A bankrupt can be required to pay a portion of his income earned during the bankruptcy to his or her trustees by way of a contribution to the bankrupt estate. Such payments can be fixed by the court pursuant to section 43E of the Bankruptcy Ordinance (Cap 6 of the Laws of Hong Kong) or agreed between the bankrupt and the trustees on an informal basis, and are calculated after assessing the bankrupt’s reasonable expenses.
The Hong Kong court requires the trustee in bankruptcy to maintain an even hand between the needs of creditors and the bankrupt when assessing the reasonable expenses of a bankrupt. Such view is articulated by Justice Reyes in Re Lau Nga Yee Christine.
In the recent case of Re Kwok Ting Wai, the bankrupt appealed to the Court of First Instance under section 83 of the Bankruptcy Ordinance seeking to increase his monthly expenses as assessed by the trustees.

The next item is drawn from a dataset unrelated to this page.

monoclinic TiHfZrPb3O9 [Pm] by rSCAN => hole mass (harmonic mean over directions) 0.565 m_e
trigonal indium gallium sulfide (InGa3S4) [P3m1], Al-on-Ga substitution (site 2 of 3), 1/12 substitution by PBE+D3(BJ) => lattice constant a 3.651 Å, lattice constant c 15.72 Å, mean distance from the doped site to its 4 nearest neighbours 2.353 Å, change in volume per atom -0.071 %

Simulation summary

Within PET-MAD-S 1.6 (machine-learned potential), AgZn in P4/mmm, tetragonal (remark: without LO-TO splitting) is found to have a highest optical phonon frequency at Γ of 153 cm-1.

Within GGA-PBEsol, CoNiCuAl3 in Cmcm, orthorhombic (remark: without LO-TO splitting) is found to have a highest optical phonon frequency at Γ of 408 cm-1.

The bankrupt’s appeal was dismissed.
Section 83 of the Bankruptcy Ordinance reads “If the bankrupt or any of the creditors or any other person is aggrieved by any act or decision of the trustee, he may apply to the court, and the court may confirm, reverse or modify the act or decision complained of, and make such order in the premises as it thinks just“.

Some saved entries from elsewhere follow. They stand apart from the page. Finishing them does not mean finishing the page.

Calculated properties

| Formula | Symmetry | System | Theory | Volume [Å³/atom] |
|---|---|---|---|---|
| tetragonal AgZn$_{2}$InSe$_{4}$ | I$\bar{4}$2m | - | AM05 | 26 |
| LiScCuAl | F-43m | - | DFT (PBEsol) | 15 |
| tetragonal ordered ZnS$_{0.75}$Se$_{0.25}$ | P$\bar{4}$m2 | at 4 GPa | Stillinger-Weber (force field) | 20 |
| orthorhombic ScAgIn | Amm2 | - | HSE06 hybrid DFT | 21 |
| monoclinic IrSnTe$_{4}$ | C2/m | +1.5% uniaxial strain along [001] | DFT (PBEsol) | 27 |
| rhombohedral ordered Ga$_{0.5}$Al$_{0.5}$N | R$\bar{3}$m | - | DFT-LDA | 9 |
| InGa3P2Sb2 | Pm | -3% uniaxial strain along [100] | SevenNet-l3i5 (machine-learned potential) | 26 |
| Ga2NAs | P3m1 | - | DFT-LDA | 16 |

After interviewing the bankrupt, the trustees assessed his average monthly income at $14,535 and his monthly expenses at $12,285. The bankrupt was required to make a monthly contribution of $2,250 (i.e. the difference between his monthly income and monthly expenses) to his bankruptcy estate.
In this appeal, the bankrupt asked the court to increase the amounts of four items of monthly expenses from the levels allowed by the trustees, namely, miscellaneous household expenses, miscellaneous personal expenses, personal food expenses and private tutorial fees for his son.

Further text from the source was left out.